Beyond the Biennale: How murals are rewriting Kochi’s streets
The Hindu
Explore how murals in Kochi transform streets into vibrant canvases reflecting community, politics, and art beyond the Biennale.
Walk through Fort Kochi and Mattancherry to watch art, history and politics intersect on its walls.
“That is the unique nature of public art — the impermanence of it combined with the interventions of public interactions with a painting. It gives the painting another, different life,” says Jinil Manikandan, artist and member of the Trespassers. His response to the question about the ephemerality of murals in public places — their vulnerablity to heat, dust, and rain. And of course the scope for destruction which makes one wonder if the effort is worth it.

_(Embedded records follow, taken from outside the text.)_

Calculated properties

crystal  symmetry  theory  remark  onset of direct absorption at 1 per μm [eV]  calculated onset above band gap [eV]  onset of direct absorption at 10 per μm [eV]  direct absorption at 589 nm [per μm]  efficiency of an ideal solar cell 0.5 μm thick by direct absorption [%]
ZnAl₂SeS₃  No. 1  r²SCAN shifted to the HSE06 gap  -  4.11  0.23  4.78  0.00  0.0
C₄H₂₂Cl₃NdO₁₀  No. 2  r²SCAN+rVV10 shifted to the HSE06 gap  4f levels left out  7.08  0.36  7.76  0.00  0.0
Co(HSeO₃)₂·2H₂O  No. 14  r²SCAN+U+rVV10 shifted to the HSE06 gap  -  5.25  0.82  5.82  0.00  0.0
ZnAl₂Se₂S₂  No. 5  r²SCAN shifted to the HSE06 gap  -  3.81  0.31  4.52  0.00  0.4
RaGd₂PtO₅  No. 127  r²SCAN shifted to the HSE06 gap  -  4.14  0.09  4.50  0.00  0.0
RbTlCaBr6  P-31c  r²SCAN+rVV10 shifted to the HSE06 gap  -  2.91  0.08  3.11  0.00  5.7
C₁₂H₁₅NO₄S  No. 2  r²SCAN+rVV10 shifted to the HSE06 gap  -  4.36  0.09  4.36  0.00  0.0
CaSb₂H₂F₁₄  No. 14  r²SCAN shifted to the HSE06 gap  -  7.90  0.37  8.39  0.00  0.0
SrAg2ZnF6  P21/c  r²SCAN shifted to the HSE06 gap  -  4.77  0.86  6.84  0.00  0.0
KBePO₄  No. 33  r²SCAN shifted to the HSE06 gap  -  8.48  1.27  9.20  0.00  0.0
Ba₃In₂WO₉  No. 164  r²SCAN shifted to the HSE06 gap  -  3.96  0.09  4.89  0.00  0.1
CsSb4O6I  P6/mmm  r²SCAN+rVV10 shifted to the HSE06 gap  -  3.87  0.57  3.92  0.00  0.2
SrCd₃Br₈  No. 166  r²SCAN+rVV10 shifted to the HSE06 gap  -  4.10  0.14  4.98  0.00  0.0
CsCuCrCl₆  No. 5  r²SCAN+U+rVV10 shifted to the HSE06 gap  -  2.90  0.03  3.69  0.00  2.6
Al₂O₃  No. 14  r²SCAN shifted to the HSE06 gap  -  6.29  0.08  7.70  0.00  0.0
CaTe₂O₅  No. 14  r²SCAN shifted to the HSE06 gap  -  4.95  0.23  5.03  0.00  0.0
LiTlAgBr₃  No. 11  r²SCAN+rVV10 shifted to the HSE06 gap  -  3.42  0.26  4.41  0.00  1.6
Y₂Ti₄O₁₁  No. 15  r²SCAN shifted to the HSE06 gap  -  4.88  0.00  5.00  0.00  0.0
Rb2TiCl4F2  C2/m  r²SCAN+rVV10 shifted to the HSE06 gap  -  3.82  0.33  3.95  0.00  0.4
BaAsO2Cl  Cmcm  r²SCAN shifted to the HSE06 gap  -  4.50  0.29  5.83  0.00  0.0
BaYb₂O₄  No. 62  r²SCAN shifted to the HSE06 gap  -  4.73  0.20  4.95  0.00  0.0
NH₄LuCl₄  No. 15  r²SCAN+rVV10 shifted to the HSE06 gap  -  6.47  0.17  6.96  0.00  0.0
ordered Sr₀.₅Ca₀.₅Y₂S₄  No. 160  r²SCAN+rVV10 shifted to the HSE06 gap  -  3.79  0.33  4.07  0.00  0.4
C₈H₄F₆N₄Zn  No. 172  r²SCAN+rVV10 shifted to the HSE06 gap  -  5.78  0.08  5.78  0.00  0.0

He illustrates his point with a previous work, a mural the collective painted in Copra Market in Kozhikode in 2021, where they drew the processes that brought a coconut to the market. “When we revisted the site some time later we noticed that coconuts were stacked against the wall we had painted, which we felt gave it a ‘lived/live’ kind of feeling,” he says.

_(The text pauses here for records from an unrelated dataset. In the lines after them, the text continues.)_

Task: estimate the DFT-HSE06 result for In4PN3 [P63mc] (remark: doubtful: it includes the strain energy of another functional's geometry).
Answer: E_f 0.04 eV per atom

Q: What does optPBE-vdW give for ScPtNiGa [P63mc] (remark: doubtful: it includes the strain energy of another functional's geometry)?
A: The E_f is -0.81 eV per atom.

Q: What does vdW-DF2 give for Ag8Al [I4/mmm]?
A: The E_f is 0.00 eV per atom.

Q: What does optB86b-vdW give for HfSbTe4 [C2/m] (remark: doubtful: it includes the strain energy of another functional's geometry)?
A: The E_f is -0.40 eV per atom.

Task: estimate the DFT-PBEsol result for Sc4IrCuAuIn [P2/m].
Answer: E_f -0.66 eV per atom

Task: estimate the DFT-HSE06 result for GaAl2As2Sb [Imm2].
Answer: E_f -0.46 eV per atom

Q: What does DFT-r2SCAN give for Sn4Cd4S4Te3Se [Fmm2]?
A: The E_f is -0.42 eV per atom.

Task: estimate the optB88-vdW result for TiIr2 [Cmmm] (remark: doubtful: it includes the strain energy of another functional's geometry).
Answer: E_f -0.82 eV per atom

The Fearless Collective mural in Fort Kochi. | Photo Credit: THULASI KAKKAT
Coming to the present, Jinil references the mural on a wall in the compound of Cube Art Space in Mattancherry, a venue for Edam, where one of the collateral events of the Kochi Muziris Biennale is on.
The work in question by Trespassers, the Kerala-based collective of eight artists — Jinil, Vishnupriyan, Sreerag P, Ambady Kannan, Arjun Gopi, Pranav Pranav Prabhakaran, Bashar UK, and Jatin Latha Shaji. All Fine Arts students of Sree Sankaracharya University of Sanskrit, Kalady – is on a 20x35-foot wall and bright with details. In vivid shades of pink, green, blue and yellow, it is essentially a picture of life in the area with a dash of the surreal. Cue a cable of an airconditioner, which becomes a tightrope with a ropewalker on it, which turns into a sleeping tiger’s tail.